In the Summer Kitchen. . .

Heat from the canners keeps the air conditioner running.  Bill was over 200 dollars this month, so I’m turning off the central air, loading up the room with fans, and opening the windows.   In the old days, people did all of their summertime cooking and canning in a little building separate from the house called a “Summer Kitchen.”  That way, the heat from the stove running would be kept out of the house.  How nice it would be to have a summer kitchen at my house!

(Summer Kitchen illustration courtesy of   

Canning Season Starting

Have you started to can and freeze the harvest from your garden?  I have.  So far, I have canned 17 quarts of white potatoes and 5 quarts of spaghetti sauce (which includes summer squash, peppers and onions from my garden) , and I have frozen 5 quarts of sweet corn, 3 quarts of cabbage, 3 quarts of broccoli, 3 quarts of green beans and 2 quarts of okra.  I have about 5 quarts of sauerkraut working right now. All this on top of the delight of eating fresh sweet corn, tomatoes, cabbage, broccoli and potatoes.   I have also donated cabbage, squash, onions and potatoes to the Plant a Row for the Hungry Program.

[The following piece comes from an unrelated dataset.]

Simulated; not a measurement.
{"material": "amorphous SiO₂/largely crystalline HfO₂ with an oxide layer of Al", "family": "dipole layers between amorphous silica and largely crystalline hafnia", "design": {"dopant": "Al", "codopant": null, "share": 50}, "added_cations_1e14_per_cm2": {"Al": 7.26}, "method": "Learned potentials made this structure. NEP89 quenched the two films, and PET-MAD relaxed them, and then, with every mass set to 25 u, melted the middle of the stack at 5000 K, held it at 3200 K for 4.5 ps, cooled it to 1400 K in 9 ps and then to 100 K, and relaxed it. r²SCAN at 500 eV (PAW, Γ point, dipole correction) then relaxed it for up to 12 steps, towards 0.12 eV/Å. Atoms tagged 0 stayed where the potentials put them, and those tagged 2 moved as one body. The undoped stacks' and crystalline oxides' values were calculated beforehand in the DFT code, with the same PAW files. A threshold shift is the vacuum step of a blank, which is the same stack with a layer of HfO₂, less this stack's.", "check_against_measurements": "This method missed its check: for six elements, differences between mean shifts were 0.32 V off, where 0.25 was allowed and predicting no change gives 0.44. That supports a large change's direction, and not its size. The other quantities are unchecked. Measured with Al alone, in other stacks: +40 mV for each 10¹⁴/cm² (Suarez-Segovia et al., IEEE Electron Device Letters), and +0.12 V for 0.56 nm of its oxide (Zheng et al., IEEE Transactions on Electron Devices, 2022).", "limits": "There is no silicon channel, gate metal or fixed charge, and the layer was put at the interface by hand. The potentials have no explicit long-range electrostatics. PET-MAD's energies favour large dipoles more than r²SCAN's do, so it probably exaggerates differences between layers. The slab's free faces can set its gap. The melt's height is fixed by an assumed volume for each oxide, which the added thickness mostly repeats.", "note": "This is one small glass. Its step scatters from glass to glass by 0.6 to 1.2 V, depending on the layer, so only the mean of many is a prediction. A state's shares are as the DFT code divides it among the atoms, and another division would give other shares.", "zero_of_the_shifts": "The blank only adds HfO₂ to HfO₂, which should shift nothing, yet its vacuum step lies 0.26 ± 0.05 V from that of the stack with no layer, for an unknown cause. So the zero of these shifts is unsure by about that much, and those from the blank were mostly more negative than the measured ones.", "threshold_shift_of_all_cells_V": {"mean": 0.183, "standard_error": 0.08, "cells": 128, "mean_from_the_stack_with_no_layer": 0.448}, "r2SCAN": {"vacuum_step_hafnia_less_silica_eV": -1.742, "slab_gap_eV": 4.15, "highest_filled_state_shares": {"O": 0.93, "Si": 0.0, "Hf": 0.05, "Al": 0.02}, "lowest_empty_state_shares": {"O": 0.44, "Si": 0.0, "Hf": 0.54, "Al": 0.01}, "threshold_shift_V": -0.644, "largest_force_left_eV_per_angstrom": 0.11, "dopants": {"Al": {"effective_coordination_number": 4.27, "oxygen_bond_angstrom": 1.797, "share_of_its_oxygens_on_Si": 0.39, "share_of_its_oxygens_on_Hf": 0.68}}, "Si_O_Si_bridges": 41, "oxygens_on_one_Si": 14, "O_O_bonds": 0}, "structure_from_the_learned_potentials": {"cell_angstrom": [10.5, 10.5, 29.0], "elements": "O Si Si Si O O O Si O O O Si Si O Si O Si Si Si O Si O O Si O O O Si Si O O O O O Si O O Si O O Si O O O O Si O O Si O O O O Si O Si O O O Si Si O O Si O O O O O O O O Hf O O Hf O O O O Hf O O Hf Hf O Hf O O O Hf O Hf O O O O O Hf O Hf O O O Hf O O Hf O O Hf Hf O O Hf O O O O Hf Hf O O O O Hf O Hf O O Hf O O O Hf O O O Hf O Hf O O Hf Al Al Al Al O Al O O O O Al O O Al O Al O O O O", "tags": "11100011111001000110111001011001110001011000001100101011000001110010000121212211121221122211111221212111221211112122221122111122221211222222112111111111111111111111", "positions_angstrom": [[3.488, 3.32, 12.67], [4.244, 4.266, 11.673], [6.381, 7.394, 9.424], [1.159, 3.825, 6.23], [6.919, 7.622, 6.246], [6.469, 1.469, 6.468], [10.177, 4.025, 10.124], [9.454, 2.721, 10.787], [1.935, 1.136, 12.853], [7.909, 0.335, 11.578], [10.35, 7.087, 13.255], [8.874, 3.632, 6.556], [10.361, 4.846, 8.731], [9.389, 6.027, 17.884], [3.841, 4.795, 6.034], [1.033, 4.197, 7.817], [7.846, 0.888, 7.145], [7.307, 1.069, 10.264], [4.704, 9.937, 10.17], [4.77, 3.497, 5.635], [6.895, 5.553, 11.924], [10.022, 1.312, 10.178], [2.052, 9.166, 13.242], [8.081, 8.376, 7.13], [1.217, 0.791, 8.467], [8.328, 5.358, 12.517], [1.856, 8.238, 7.648], [0.335, 8.831, 17.958], [0.396, 0.051, 9.628], [8.982, 2.022, 6.849], [10.392, 9.069, 9.1], [3.756, 5.812, 12.099], [5.483, 8.51, 10.178], [6.203, 1.491, 16.102], [2.26, 1.358, 7.364], [3.602, 4.779, 7.633], [3.718, 9.927, 8.858], [9.833, 2.904, 14.028], [2.317, 4.683, 5.442], [7.853, 2.627, 10.451], [3.662, 9.575, 13.122], [7.567, 8.204, 8.689], [1.594, 2.268, 6.216], [10.159, 4.002, 5.604], [4.715, 6.122, 5.712], [6.066, 3.047, 6.518], [9.307, 4.295, 14.687], [5.695, 0.734, 10.192], [0.318, 7.854, 8.123], [0.245, 6.421, 8.897], [1.161, 10.048, 10.952], [8.157, 9.908, 6.589], [3.912, 9.978, 11.586], [4.162, 3.597, 8.576], [9.745, 2.719, 12.391], [4.472, 6.513, 13.343], [7.372, 3.883, 5.994], [3.384, 2.216, 8.177], [7.768, 0.681, 8.73], [3.17, 9.232, 7.481], [5.41, 7.195, 6.722], [3.956, 3.984, 10.113], [6.889, 6.32, 10.499], [1.114, 10.346, 12.515], [5.585, 6.609, 8.237], [2.811, 0.039, 6.588], [5.869, 4.292, 11.874], [9.612, 7.793, 7.003], [8.996, 4.578, 7.878], [4.389, 8.449, 6.79], [5.712, 3.369, 8.09], [4.452, 8.162, 13.401], [4.235, 10.486, 23.13], [1.797, 8.876, 20.005], [5.708, 10.487, 21.745], [0.107, 1.694, 18.148], [2.943, 8.744, 23.502], [8.228, 6.986, 21.55], [4.326, 6.004, 14.844], [6.401, 10.395, 18.286], [8.139, 10.47, 19.34], [8.231, 3.486, 21.551], [7.074, 8.584, 19.892], [4.236, 3.487, 23.132], [6.82, 5.24, 22.036], [4.181, 8.869, 19.328], [8.321, 3.412, 19.442], [5.703, 6.988, 21.742], [0.136, 1.736, 23.553], [0.136, 8.738, 23.555], [0.092, 4.59, 16.768], [10.298, 6.316, 15.609], [5.634, 1.826, 18.197], [6.938, 1.778, 19.906], [2.252, 5.239, 19.775], [2.982, 10.488, 21.544], [5.383, 8.736, 23.558], [1.124, 10.299, 17.964], [9.487, 3.486, 23.133], [1.74, 2.938, 17.618], [1.569, 5.241, 22.03], [9.774, 2.704, 16.541], [9.429, 1.559, 19.74], [7.423, 7.511, 17.619], [1.573, 1.739, 22.029], [0.452, 6.99, 21.74], [7.394, 5.243, 19.857], [6.823, 1.737, 22.038], [1.653, 1.703, 19.84], [8.85, 0.595, 17.473], [6.484, 8.18, 14.492], [5.675, 8.526, 17.975], [5.707, 3.488, 21.745], [10.13, 3.796, 18.721], [1.572, 8.739, 22.028], [0.456, 10.488, 21.739], [0.134, 5.238, 23.555], [5.381, 5.238, 23.558], [4.189, 1.693, 19.7], [2.889, 3.305, 19.416], [9.485, 6.988, 23.132], [8.234, 10.481, 21.552], [3.468, 2.369, 15.275], [4.002, 0.589, 17.382], [1.302, 7.523, 18.015], [2.972, 0.023, 19.3], [2.98, 3.489, 21.548], [9.49, 10.485, 23.131], [8.194, 5.24, 23.506], [8.196, 1.739, 23.507], [8.331, 6.992, 19.397], [2.94, 5.243, 23.501], [4.248, 0.056, 14.212], [7.374, 2.967, 17.71], [6.821, 8.737, 22.035], [2.976, 6.997, 21.546], [0.455, 3.49, 21.74], [2.944, 1.74, 23.501], [4.232, 6.989, 23.13], [5.384, 1.737, 23.558], [2.791, 7.204, 19.321], [9.59, 8.792, 19.068], [8.194, 8.737, 23.508], [0.585, 8.15, 14.656], [4.562, 0.919, 15.68], [8.904, 7.13, 16.534], [9.213, 5.936, 13.951], [3.054, 3.477, 16.56], [4.271, 3.508, 17.861], [8.548, 0.279, 13.213], [7.51, 9.656, 14.006], [6.112, 6.55, 13.036], [8.73, 1.673, 14.461], [2.205, 5.024, 16.355], [2.466, 2.479, 13.764], [0.909, 2.964, 14.436], [5.52, 8.792, 16.049], [3.211, 6.504, 16.151], [7.983, 6.946, 14.997], [8.078, 1.838, 16.337], [10.224, 10.087, 13.325], [2.284, 7.738, 15.402], [4.06, 6.926, 17.69], [10.008, 8.646, 16.498]]}, "structure_after_r2SCAN": {"cell_angstrom": [10.5, 10.5, 29.0], "elements": "O Si Si Si O O O Si O O O Si Si O Si O Si Si Si O Si O O Si O O O Si Si O O O O O Si O O Si O O Si O O O O Si O O Si O O O O Si O Si O O O Si Si O O Si O O O O O O O O Hf O O Hf O O O O Hf O O Hf Hf O Hf O O O Hf O Hf O O O O O Hf O Hf O O O Hf O O Hf O O Hf Hf O O Hf O O O O Hf Hf O O O O Hf O Hf O O Hf O O O Hf O O O Hf O Hf O O Hf Al Al Al Al O Al O O O O Al O O Al O Al O O O O", "tags": "11100011111001000110111001011001110001011000001100101011000001110010000121212211121221122211111221212111221211112122221122111122221211222222112111111111111111111111", "positions_angstrom": [[3.429, 3.247, 12.591], [4.218, 4.211, 11.64], [6.387, 7.382, 9.416], [1.159, 3.825, 6.23], [6.919, 7.622, 6.246], [6.469, 1.469, 6.468], [10.186, 4.009, 10.114], [9.464, 2.707, 10.781], [1.77, 1.091, 12.963], [7.92, 0.264, 11.515], [10.455, 6.864, 13.073], [8.874, 3.632, 6.556], [10.361, 4.846, 8.731], [9.461, 5.831, 17.704], [3.841, 4.795, 6.034], [1.033, 4.197, 7.817], [7.846, 0.888, 7.145], [7.306, 1.056, 10.251], [4.719, 9.925, 10.147], [4.77, 3.497, 5.635], [6.9, 5.447, 11.836], [10.019, 1.296, 10.176], [2.062, 9.081, 13.145], [8.081, 8.376, 7.13], [1.217, 0.791, 8.467], [8.342, 5.216, 12.388], [1.856, 8.238, 7.648], [0.408, 8.635, 17.786], [0.398, 0.049, 9.616], [8.982, 2.022, 6.849], [10.392, 9.069, 9.1], [3.747, 5.754, 12.043], [5.503, 8.497, 10.187], [6.214, 1.333, 15.967], [2.26, 1.358, 7.364], [3.602, 4.779, 7.633], [3.718, 9.927, 8.858], [9.813, 2.825, 14.012], [2.317, 4.683, 5.442], [7.856, 2.608, 10.471], [3.67, 9.464, 13.043], [7.567, 8.204, 8.689], [1.594, 2.268, 6.216], [10.159, 4.002, 5.604], [4.715, 6.122, 5.712], [6.066, 3.047, 6.518], [9.17, 4.18, 14.637], [5.694, 0.73, 10.182], [0.318, 7.854, 8.123], [0.245, 6.421, 8.897], [1.201, 10.063, 10.92], [8.157, 9.908, 6.589], [3.898, 9.96, 11.54], [4.162, 3.597, 8.576], [9.793, 2.692, 12.374], [4.506, 6.427, 13.268], [7.372, 3.883, 5.994], [3.384, 2.216, 8.177], [7.768, 0.681, 8.73], [3.17, 9.232, 7.481], [5.41, 7.195, 6.722], [3.907, 3.97, 10.092], [6.892, 6.259, 10.441], [1.089, 10.267, 12.49], [5.585, 6.609, 8.237], [2.811, 0.039, 6.588], [5.842, 4.21, 11.825], [9.612, 7.793, 7.003], [8.996, 4.578, 7.878], [4.389, 8.449, 6.79], [5.712, 3.369, 8.09], [4.48, 8.069, 13.292], [4.302, 10.284, 22.937], [1.834, 8.682, 19.808], [5.774, 10.285, 21.552], [0.164, 1.499, 17.955], [3.009, 8.542, 23.309], [8.294, 6.783, 21.358], [4.399, 5.881, 14.754], [6.429, 10.202, 18.134], [8.19, 10.27, 19.144], [8.297, 3.284, 21.359], [7.131, 8.368, 19.699], [4.302, 3.285, 22.94], [6.886, 5.037, 21.843], [4.227, 8.684, 19.169], [8.386, 3.222, 19.253], [5.769, 6.786, 21.55], [0.203, 1.534, 23.36], [0.202, 8.536, 23.362], [0.158, 4.391, 16.548], [10.364, 6.136, 15.426], [5.683, 1.643, 18.05], [7.001, 1.592, 19.721], [2.289, 5.043, 19.608], [3.048, 10.286, 21.351], [5.45, 8.533, 23.365], [1.18, 10.108, 17.771], [9.554, 3.284, 22.94], [1.803, 2.755, 17.43], [1.635, 5.039, 21.838], [9.83, 2.481, 16.329], [9.483, 1.361, 19.541], [7.496, 7.311, 17.438], [1.639, 1.536, 21.836], [0.518, 6.788, 21.547], [7.453, 5.045, 19.67], [6.889, 1.535, 21.845], [1.696, 1.504, 19.645], [8.882, 0.395, 17.291], [6.53, 8.074, 14.368], [5.734, 8.313, 17.842], [5.774, 3.286, 21.553], [10.179, 3.585, 18.503], [1.638, 8.537, 21.835], [0.523, 10.286, 21.546], [0.2, 5.036, 23.362], [5.447, 5.036, 23.366], [4.241, 1.504, 19.548], [2.93, 3.108, 19.243], [9.552, 6.785, 22.939], [8.3, 10.279, 21.359], [3.496, 2.276, 15.153], [4.011, 0.431, 17.234], [1.378, 7.326, 17.822], [3.031, -0.168, 19.11], [3.046, 3.287, 21.355], [9.557, 10.282, 22.939], [8.26, 5.037, 23.313], [8.263, 1.537, 23.314], [8.408, 6.787, 19.206], [3.006, 5.041, 23.309], [4.241, -0.063, 14.131], [7.434, 2.783, 17.536], [6.887, 8.535, 21.843], [3.042, 6.794, 21.353], [0.521, 3.287, 21.547], [3.01, 1.538, 23.308], [4.299, 6.787, 22.938], [5.45, 1.535, 23.365], [2.836, 7.009, 19.148], [9.658, 8.598, 18.889], [8.26, 8.534, 23.316], [0.624, 7.964, 14.475], [4.559, 0.821, 15.556], [8.974, 6.948, 16.366], [9.25, 5.789, 13.796], [3.128, 3.377, 16.439], [4.336, 3.35, 17.73], [8.555, 0.158, 13.128], [7.466, 9.613, 13.939], [6.145, 6.464, 12.941], [8.743, 1.54, 14.343], [2.273, 4.904, 16.248], [2.417, 2.465, 13.721], [0.9, 3.097, 14.419], [5.553, 8.595, 15.934], [3.253, 6.383, 16.019], [8.084, 6.886, 14.806], [8.095, 1.656, 16.184], [10.191, 9.89, 13.237], [2.335, 7.592, 15.222], [4.124, 6.742, 17.551], [10.079, 8.458, 16.331]]}, "run_times": ["melt and quench of 2 cells with the learned potential PET-MAD, 64 runs (164 atoms): 2,243 to 5,578 s each on 4 vCPUs (AMD EPYC, Intel Xeon).", "r²SCAN relaxation, 128 runs (164 atoms): 92 to 671 s each on 16 vCPUs (AMD EPYC, Intel Xeon).", "HSE06 single point, 4 runs (164 atoms): 344 to 856 s each on 16 vCPUs (AMD EPYC, Intel Xeon)."]}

Several months ago I shared information about the proper way to can and preserve fruits and vegetables.  Here is yet another resource that you may use:   

National Center for Home Food Preservation


Here you will find the A to Z of how to put food by and enjoy your harvest for months to come, SAFELY.  Don’t let the plethora of myths circulating on the internet frighten you into not canning.  Here’s a great list of the most common myths and their debunks.

Overconfidence may also be a problem.  As I wrote in my canning piece a few months back, SAFETY FIRST!

A national survey conducted by the Center for Home Food Preservation in 2000 revealed a high percentage of the people who can their food at home are using practices that put them at high risk for foodborne illness and economic losses due to food spoilage.  I found a self reliance website where people were actually asking for canning recipes for meats and vegetables using Boiling Water Bath canners.  This is both foolhardy and dangerous.  It set my teeth on edge. The only things that may be safely canned in a Boiling Water Bath canner are vinegar-based pickles and sauerkrout, high acid tomatoes, and fruits (jams and jellies).  That’s it.  Vegetables cannot be canned using a Boiling Water Bath canner unless they are pickled in vinegar.  Meat cannot be canned at all in a Boiling Water Bath canner.  It just goes to show that many are using hand-me-down recipes that are very old, based upon old wives’ tales or family traditions.  This can be dangerous! Just imagine the horror of poisoning your family at the Thanksgiving Table!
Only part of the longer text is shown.